On Thursday oil major Royal Dutch Shell outlined the details of its near-term and long-term plans to transition to cleaner energy, saying its oil production and total carbon emissions have already peaked. The announcement comes at a time when the oil and gas industry is under immense pressure to dramatically speed up its plans to pivot away from fossil fuels, amid deep concern about the effects of the climate emergency.
Shell said it aims to reduce net carbon emissions by between 6% to 8% by 2023 when compared to 2016 levels. The target jumps up to 20% by 2030, 45% by 2035, and 100% by 2050. The company had previously only committed to reducing its net carbon emissions by at least 3% by 2022, 30% by 2035 and 65% by 2050, using 2016 as a baseline measure.
“Our accelerated strategy will drive down carbon emissions and will deliver value for our shareholders, our customers and wider society,” Royal Dutch Shell CEO Ben van Beurden said in a statement. “We must give our customers the products and services they want and need – products that have the lowest environmental impact. At the same time, we will use our established strengths to build on our competitive portfolio as we make the transition to be a net-zero emissions business in step with society.”
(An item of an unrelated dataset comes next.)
With r²SCAN, we obtain for CuAg3Cd2Ge2S4Se4 (C2) a heat of formation of -0.41 eV per atom. With HSE, we obtain for the hafnium niobium nitride HfNb3N2 (P4mm, #99) an electronic DOS in a window of about ±0.2 eV centered on the Fermi energy of 0.499 states/eV per atom, a Hill shear modulus of 118.4 GPa, an E_Hill of 303.2 GPa, an elastic modulus C11 of 377.8 GPa, an elastic modulus C12 of 147.8 GPa and an elastic modulus C13 of 152.7 GPa. Calculations on the Hf-Mn-Ag compound Hf3Mn2Ag (P4/mmm, #123) with SevenNet-l3i5 (machine-learned potential) yield a bulk modulus of 149 GPa. Calculations on Ba4Mg8SnBiAs6 (I-42m, #121) with PET-OMat-S (machine-learned potential) yield a bulk modulus of 39 GPa. Calculations on Sr2FeCrSe6 (Fm-3m) (at 8 GPa) with GGA-PBEsol yield a volume of 20.6 A^3/atom. Calculations on Be2Ge2P3Bi (C2, #5) with GGA-PBEsol yield a Hill shear modulus of 52.48 GPa, an E_Hill of 128.1 GPa, a ν_VRH of 0.220, an isotropic aggregate V_P of 5.422 km/s, a transverse elastic wave velocity in the polycrystal of 3.247 km/s and a Debye characteristic temperature from elastic data of 398.1 K. Calculations on the tungsten molybdenum oxide WMoO6 (P4/mmm, #123) with HSE yield a theoretical min. direct gap of 1.268 eV. Calculations on KMnCl3 (Pm-3m) (-2% biaxial strain in the (111) plane) with HSE yield a largest atomic spin magnetic moment of 4.556 μB, an energy relative to the unstrained structure of 3.885 meV per atom and a mean in-plane stress σ_∥ (positive = tensile) of -1.245 GPa. When unstrained KMnCl3 (orthorhombic, Pnma) is measured, the ordered moment is 3.78 μB (for Mn, 1.4 K). Calculations on Sc4IrCoNi2 (R-3m) with GGA-PBEsol yield an a of 4.425 angstrom, a unit-cell parameter c of 21.66 angstrom, a volumetric mass density of 7.436 g/cm³ and a ⟨d_NN⟩ of 2.676 angstrom. With r²SCAN, we obtain for the V-W-Ru compound V4WRu (P4/mmm, #123) a volume of 13.7 A^3/atom. Calculations on the Sc-Ta-Co compound Sc3TaCo4 (P4/mmm, #123) with BEEF-vdW (remark: doubtful: it includes the strain energy of another functional's geometry) yield a heat of formation of -0.31 eV per atom. With HSE, we obtain for Ga4Al2As3Sb3 (P3m1, #156) (+3% (0001) biaxial strain, out-of-plane dimension fixed) a theoretical min. direct gap of 0.151 eV.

Shell said it expected its total carbon emissions to have peaked in 2018 at 1.7 gigatons per annum, and confirmed its total oil production peaked in 2019. Shares of Shell slipped more than 1.1% during morning deals. The United Nations has recognized climate change as the “defining issue of our time,” warning the impacts of everything from shifting weather patterns to rising sea levels are global in scope and unprecedented in scale.